SOURCE EXTRACT:
The Fuzzy Foot Brigade is my overly mocking description of the Greek secret service troops who stand at attention outside parliament, not unlike the guards at Buckingham Palace in London. Difference here is that, every half hour, the two guards engage in a very elaborate ceremony of walking about with extremely long steps. These steps are punctuated by their brushing their shoes against the ground: shoes that have fuzzy stuff on the front.

It's funny until the guide says they're for hiding knives.

The best part of this whole ritual, though, is that it's for them to stretch their legs. Seriously-- they've made an elaborate, tourist-friendly ceremony out of it. It makes sense, but it is just a little too much fun to watch.

EXERCISE: According to the passage on the Greek guards outside parliament, how often do the two guards carry out their elaborate walking ceremony?

DATA PROVIDED:

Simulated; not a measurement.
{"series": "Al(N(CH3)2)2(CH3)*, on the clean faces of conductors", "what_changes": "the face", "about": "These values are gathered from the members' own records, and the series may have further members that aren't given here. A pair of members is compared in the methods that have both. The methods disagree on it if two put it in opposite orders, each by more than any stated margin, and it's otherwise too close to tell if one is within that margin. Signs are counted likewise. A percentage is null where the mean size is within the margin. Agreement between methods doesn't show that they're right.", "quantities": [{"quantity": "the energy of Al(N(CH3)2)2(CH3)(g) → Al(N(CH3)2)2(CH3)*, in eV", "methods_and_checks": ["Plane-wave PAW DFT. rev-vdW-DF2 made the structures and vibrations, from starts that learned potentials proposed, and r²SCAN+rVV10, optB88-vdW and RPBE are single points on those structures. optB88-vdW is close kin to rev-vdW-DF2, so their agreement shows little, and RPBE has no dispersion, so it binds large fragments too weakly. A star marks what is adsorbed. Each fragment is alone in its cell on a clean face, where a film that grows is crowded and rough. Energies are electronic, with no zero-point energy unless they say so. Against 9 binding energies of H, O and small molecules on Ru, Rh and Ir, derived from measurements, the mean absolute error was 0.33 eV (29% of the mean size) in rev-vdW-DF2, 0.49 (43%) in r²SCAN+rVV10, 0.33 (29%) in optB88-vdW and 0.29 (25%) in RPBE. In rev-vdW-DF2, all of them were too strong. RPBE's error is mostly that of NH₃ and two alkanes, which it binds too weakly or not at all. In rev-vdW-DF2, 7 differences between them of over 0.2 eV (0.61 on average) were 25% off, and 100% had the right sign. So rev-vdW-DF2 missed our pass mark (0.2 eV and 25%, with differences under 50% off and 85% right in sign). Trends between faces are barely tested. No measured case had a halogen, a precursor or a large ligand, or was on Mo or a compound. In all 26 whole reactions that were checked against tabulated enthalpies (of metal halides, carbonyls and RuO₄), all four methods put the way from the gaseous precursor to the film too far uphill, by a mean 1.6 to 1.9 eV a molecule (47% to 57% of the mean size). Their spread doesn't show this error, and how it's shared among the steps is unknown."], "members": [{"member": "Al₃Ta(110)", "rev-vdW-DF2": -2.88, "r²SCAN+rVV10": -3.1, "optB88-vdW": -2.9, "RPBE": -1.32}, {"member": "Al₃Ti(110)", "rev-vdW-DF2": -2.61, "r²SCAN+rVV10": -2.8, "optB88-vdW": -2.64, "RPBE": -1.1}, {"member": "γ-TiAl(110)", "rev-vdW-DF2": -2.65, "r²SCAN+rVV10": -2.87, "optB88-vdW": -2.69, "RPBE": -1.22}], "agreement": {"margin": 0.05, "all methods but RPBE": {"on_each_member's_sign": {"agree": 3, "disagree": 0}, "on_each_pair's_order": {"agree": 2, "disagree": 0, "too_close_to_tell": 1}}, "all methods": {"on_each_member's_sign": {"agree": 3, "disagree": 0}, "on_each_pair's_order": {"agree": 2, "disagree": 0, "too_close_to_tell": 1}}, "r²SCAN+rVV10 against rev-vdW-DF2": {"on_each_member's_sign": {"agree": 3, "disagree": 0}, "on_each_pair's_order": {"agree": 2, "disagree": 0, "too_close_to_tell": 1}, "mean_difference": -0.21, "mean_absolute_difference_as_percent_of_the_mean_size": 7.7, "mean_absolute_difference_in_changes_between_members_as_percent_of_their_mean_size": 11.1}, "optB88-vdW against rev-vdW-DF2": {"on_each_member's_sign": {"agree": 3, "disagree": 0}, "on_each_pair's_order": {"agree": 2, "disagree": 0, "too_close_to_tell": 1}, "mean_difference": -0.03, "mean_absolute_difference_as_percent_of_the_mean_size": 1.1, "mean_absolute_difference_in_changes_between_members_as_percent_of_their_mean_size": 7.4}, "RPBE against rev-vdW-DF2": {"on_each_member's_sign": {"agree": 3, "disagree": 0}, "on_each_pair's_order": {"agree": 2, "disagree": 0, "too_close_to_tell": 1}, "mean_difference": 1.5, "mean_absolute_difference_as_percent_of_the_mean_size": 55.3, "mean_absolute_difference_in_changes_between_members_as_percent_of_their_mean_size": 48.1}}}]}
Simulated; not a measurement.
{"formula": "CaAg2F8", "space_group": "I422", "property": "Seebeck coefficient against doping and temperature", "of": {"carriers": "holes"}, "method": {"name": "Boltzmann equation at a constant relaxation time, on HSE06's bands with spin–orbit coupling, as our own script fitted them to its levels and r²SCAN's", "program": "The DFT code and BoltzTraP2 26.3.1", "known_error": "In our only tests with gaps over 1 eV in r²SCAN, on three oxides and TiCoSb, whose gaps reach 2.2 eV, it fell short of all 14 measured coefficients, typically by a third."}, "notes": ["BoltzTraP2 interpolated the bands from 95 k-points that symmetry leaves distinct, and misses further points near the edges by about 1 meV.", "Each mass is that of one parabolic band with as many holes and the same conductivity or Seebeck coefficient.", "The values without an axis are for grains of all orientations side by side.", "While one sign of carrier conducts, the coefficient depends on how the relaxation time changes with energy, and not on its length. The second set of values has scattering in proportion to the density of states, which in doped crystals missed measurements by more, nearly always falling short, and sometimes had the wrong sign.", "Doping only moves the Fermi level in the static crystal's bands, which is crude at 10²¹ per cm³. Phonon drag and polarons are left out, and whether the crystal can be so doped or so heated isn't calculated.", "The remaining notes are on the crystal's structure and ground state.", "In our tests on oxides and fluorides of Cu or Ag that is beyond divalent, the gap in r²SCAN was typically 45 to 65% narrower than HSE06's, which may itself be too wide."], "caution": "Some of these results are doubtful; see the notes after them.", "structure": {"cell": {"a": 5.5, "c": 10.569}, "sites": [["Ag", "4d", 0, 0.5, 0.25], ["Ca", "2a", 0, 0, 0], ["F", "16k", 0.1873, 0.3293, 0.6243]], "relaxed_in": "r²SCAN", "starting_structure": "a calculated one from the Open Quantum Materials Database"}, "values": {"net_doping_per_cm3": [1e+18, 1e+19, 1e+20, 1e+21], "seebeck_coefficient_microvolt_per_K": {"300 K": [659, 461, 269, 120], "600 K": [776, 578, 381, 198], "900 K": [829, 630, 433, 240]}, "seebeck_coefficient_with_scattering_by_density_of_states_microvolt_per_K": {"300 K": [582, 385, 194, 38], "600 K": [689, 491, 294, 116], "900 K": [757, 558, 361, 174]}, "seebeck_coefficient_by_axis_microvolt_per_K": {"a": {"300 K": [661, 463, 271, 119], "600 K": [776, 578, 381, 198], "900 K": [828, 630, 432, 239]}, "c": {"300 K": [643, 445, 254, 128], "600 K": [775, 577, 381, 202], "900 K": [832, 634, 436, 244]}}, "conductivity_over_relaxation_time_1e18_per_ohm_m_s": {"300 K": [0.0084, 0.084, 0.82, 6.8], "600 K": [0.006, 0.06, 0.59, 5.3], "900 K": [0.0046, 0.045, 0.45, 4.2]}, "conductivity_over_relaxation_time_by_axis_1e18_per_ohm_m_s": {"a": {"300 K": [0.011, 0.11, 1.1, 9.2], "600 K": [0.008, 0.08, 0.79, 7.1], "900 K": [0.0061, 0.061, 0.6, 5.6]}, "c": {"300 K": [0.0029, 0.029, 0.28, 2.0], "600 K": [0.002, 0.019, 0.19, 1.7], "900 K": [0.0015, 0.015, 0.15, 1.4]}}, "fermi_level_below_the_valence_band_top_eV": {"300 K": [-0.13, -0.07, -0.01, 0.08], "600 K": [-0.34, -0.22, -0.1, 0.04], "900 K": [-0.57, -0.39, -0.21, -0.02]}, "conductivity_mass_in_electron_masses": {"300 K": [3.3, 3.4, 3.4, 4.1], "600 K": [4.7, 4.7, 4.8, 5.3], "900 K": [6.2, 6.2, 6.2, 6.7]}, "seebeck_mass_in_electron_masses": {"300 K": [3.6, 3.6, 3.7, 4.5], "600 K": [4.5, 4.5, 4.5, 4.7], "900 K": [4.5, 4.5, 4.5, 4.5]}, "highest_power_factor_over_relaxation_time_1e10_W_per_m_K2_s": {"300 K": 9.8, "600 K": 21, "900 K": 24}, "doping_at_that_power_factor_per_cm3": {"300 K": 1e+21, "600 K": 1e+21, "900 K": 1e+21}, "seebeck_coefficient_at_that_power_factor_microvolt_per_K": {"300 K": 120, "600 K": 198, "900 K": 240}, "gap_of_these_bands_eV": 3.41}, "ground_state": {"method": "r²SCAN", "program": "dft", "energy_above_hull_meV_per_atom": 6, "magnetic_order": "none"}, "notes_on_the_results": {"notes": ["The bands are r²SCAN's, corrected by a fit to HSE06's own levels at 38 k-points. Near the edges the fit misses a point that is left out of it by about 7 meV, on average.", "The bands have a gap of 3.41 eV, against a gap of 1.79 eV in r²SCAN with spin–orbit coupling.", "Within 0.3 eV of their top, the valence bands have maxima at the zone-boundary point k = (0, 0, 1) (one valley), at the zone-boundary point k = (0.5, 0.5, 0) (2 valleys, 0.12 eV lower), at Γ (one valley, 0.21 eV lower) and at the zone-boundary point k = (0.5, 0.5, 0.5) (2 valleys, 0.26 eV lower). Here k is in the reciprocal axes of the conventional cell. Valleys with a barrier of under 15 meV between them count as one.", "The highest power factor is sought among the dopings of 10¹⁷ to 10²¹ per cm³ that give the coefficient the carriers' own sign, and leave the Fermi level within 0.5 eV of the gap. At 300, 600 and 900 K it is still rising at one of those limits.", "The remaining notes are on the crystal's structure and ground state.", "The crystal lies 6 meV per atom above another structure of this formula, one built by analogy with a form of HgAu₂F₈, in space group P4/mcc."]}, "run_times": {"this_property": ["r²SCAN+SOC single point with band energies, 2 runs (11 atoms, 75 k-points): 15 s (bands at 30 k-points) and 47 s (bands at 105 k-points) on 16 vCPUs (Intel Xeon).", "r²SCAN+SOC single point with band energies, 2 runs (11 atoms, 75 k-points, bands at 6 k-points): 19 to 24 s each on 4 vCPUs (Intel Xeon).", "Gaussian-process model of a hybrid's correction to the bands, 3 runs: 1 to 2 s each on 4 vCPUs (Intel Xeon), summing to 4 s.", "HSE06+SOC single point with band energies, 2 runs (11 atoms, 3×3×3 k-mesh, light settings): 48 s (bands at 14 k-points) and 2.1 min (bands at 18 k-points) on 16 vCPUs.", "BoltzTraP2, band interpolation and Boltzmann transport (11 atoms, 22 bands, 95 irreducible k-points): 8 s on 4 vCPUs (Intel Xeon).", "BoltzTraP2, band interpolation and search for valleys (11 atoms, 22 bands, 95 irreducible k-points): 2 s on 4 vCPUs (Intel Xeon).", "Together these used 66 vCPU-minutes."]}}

TASK ANSWER: Every half hour.